Silencing a noisy infiniband switch
Recently, I installed infiniband networking in my DIY cluster, including a rather noisy 18 port switch that I've been meaning to do something about. The plan is to either replace the fans in the switch with ones that spin a bit slower, or if that isn't possible, admitting defeat and just moving the whole setup to another room. Maybe I can use the cluster as an impromptu central-heating system.
This is the first real piece of enterprise-grade kit I've owned. The first thing that struck me about it was the build quality. The chassis is sturdy, all internal cables are tightly secured out of the way, the motherboard is significantly thicker than what you see in consumer gear, and the design has clearly been optimised for airflow and redundancy of cooling. Speaking of airflow, the cooling situation is very simple. Four forty millimetre fans draw cool air through a vent at the rear of the unit and through the rear compartment containing the power supply. The fans push the air into a forward compartment, which contains the business end of the switch. The air immediately passes over a large heatsink which cools whatever application-specific silicon the switch uses. At the front where cables are attached, there are a series of comparatively small vent holes through which air is exhausted, the restriction these present sets up positive pressure in the forward compartment, which in turn ensures that the transceivers all get roughly equal airflow. I'm by no means experienced enough to comment with any authority (I have never designed or built anything like this, and likely never will) but the whole design screams attention to detail to me. It's almost a shame to mess with it. However mess with it I shall.

**Exercise:** According to the text on silencing an infiniband switch, what does the air pass over immediately after the fans push it into the forward compartment?

**Given information:**
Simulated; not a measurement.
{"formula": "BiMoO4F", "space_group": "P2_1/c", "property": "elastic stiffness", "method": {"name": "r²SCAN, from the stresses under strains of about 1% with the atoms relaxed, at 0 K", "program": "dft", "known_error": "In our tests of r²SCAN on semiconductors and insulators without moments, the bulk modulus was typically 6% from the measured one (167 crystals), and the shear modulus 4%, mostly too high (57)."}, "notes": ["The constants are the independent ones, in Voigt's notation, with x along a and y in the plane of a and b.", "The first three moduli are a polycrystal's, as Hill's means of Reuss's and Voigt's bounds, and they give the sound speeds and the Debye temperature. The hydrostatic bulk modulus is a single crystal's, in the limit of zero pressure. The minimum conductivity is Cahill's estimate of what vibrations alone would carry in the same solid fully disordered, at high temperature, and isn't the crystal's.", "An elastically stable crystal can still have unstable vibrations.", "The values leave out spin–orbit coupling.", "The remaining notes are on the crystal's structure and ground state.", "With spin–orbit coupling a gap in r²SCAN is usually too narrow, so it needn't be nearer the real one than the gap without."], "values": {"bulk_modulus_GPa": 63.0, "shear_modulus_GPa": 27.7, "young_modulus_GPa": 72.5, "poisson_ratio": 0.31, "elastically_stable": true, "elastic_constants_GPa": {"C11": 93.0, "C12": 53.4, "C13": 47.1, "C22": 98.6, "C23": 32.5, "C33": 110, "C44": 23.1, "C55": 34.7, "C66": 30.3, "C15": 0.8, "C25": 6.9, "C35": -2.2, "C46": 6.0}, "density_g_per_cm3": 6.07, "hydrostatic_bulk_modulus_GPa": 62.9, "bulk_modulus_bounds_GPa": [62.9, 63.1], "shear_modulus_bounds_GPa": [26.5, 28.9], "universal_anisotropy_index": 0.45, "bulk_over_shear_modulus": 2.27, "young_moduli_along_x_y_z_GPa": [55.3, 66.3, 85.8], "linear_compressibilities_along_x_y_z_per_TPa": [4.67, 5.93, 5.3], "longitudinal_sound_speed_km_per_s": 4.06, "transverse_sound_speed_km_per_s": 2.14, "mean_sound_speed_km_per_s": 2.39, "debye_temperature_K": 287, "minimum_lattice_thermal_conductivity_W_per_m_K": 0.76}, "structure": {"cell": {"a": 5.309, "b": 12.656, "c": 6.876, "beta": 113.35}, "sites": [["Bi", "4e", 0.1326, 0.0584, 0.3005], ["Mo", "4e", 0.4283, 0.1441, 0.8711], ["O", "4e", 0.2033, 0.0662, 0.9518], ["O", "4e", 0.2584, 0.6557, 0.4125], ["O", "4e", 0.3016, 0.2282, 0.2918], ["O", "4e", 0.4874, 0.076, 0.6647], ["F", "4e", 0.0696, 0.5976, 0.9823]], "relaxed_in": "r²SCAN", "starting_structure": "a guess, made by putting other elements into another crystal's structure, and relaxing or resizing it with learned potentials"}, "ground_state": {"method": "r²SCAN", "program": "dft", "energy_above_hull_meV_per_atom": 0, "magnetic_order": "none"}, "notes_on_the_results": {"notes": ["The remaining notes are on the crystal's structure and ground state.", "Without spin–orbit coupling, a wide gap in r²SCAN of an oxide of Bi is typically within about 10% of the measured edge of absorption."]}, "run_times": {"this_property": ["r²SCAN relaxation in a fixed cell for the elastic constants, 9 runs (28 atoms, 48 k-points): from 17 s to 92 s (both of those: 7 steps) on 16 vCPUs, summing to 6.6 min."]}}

**Exercise answer:** A large heatsink.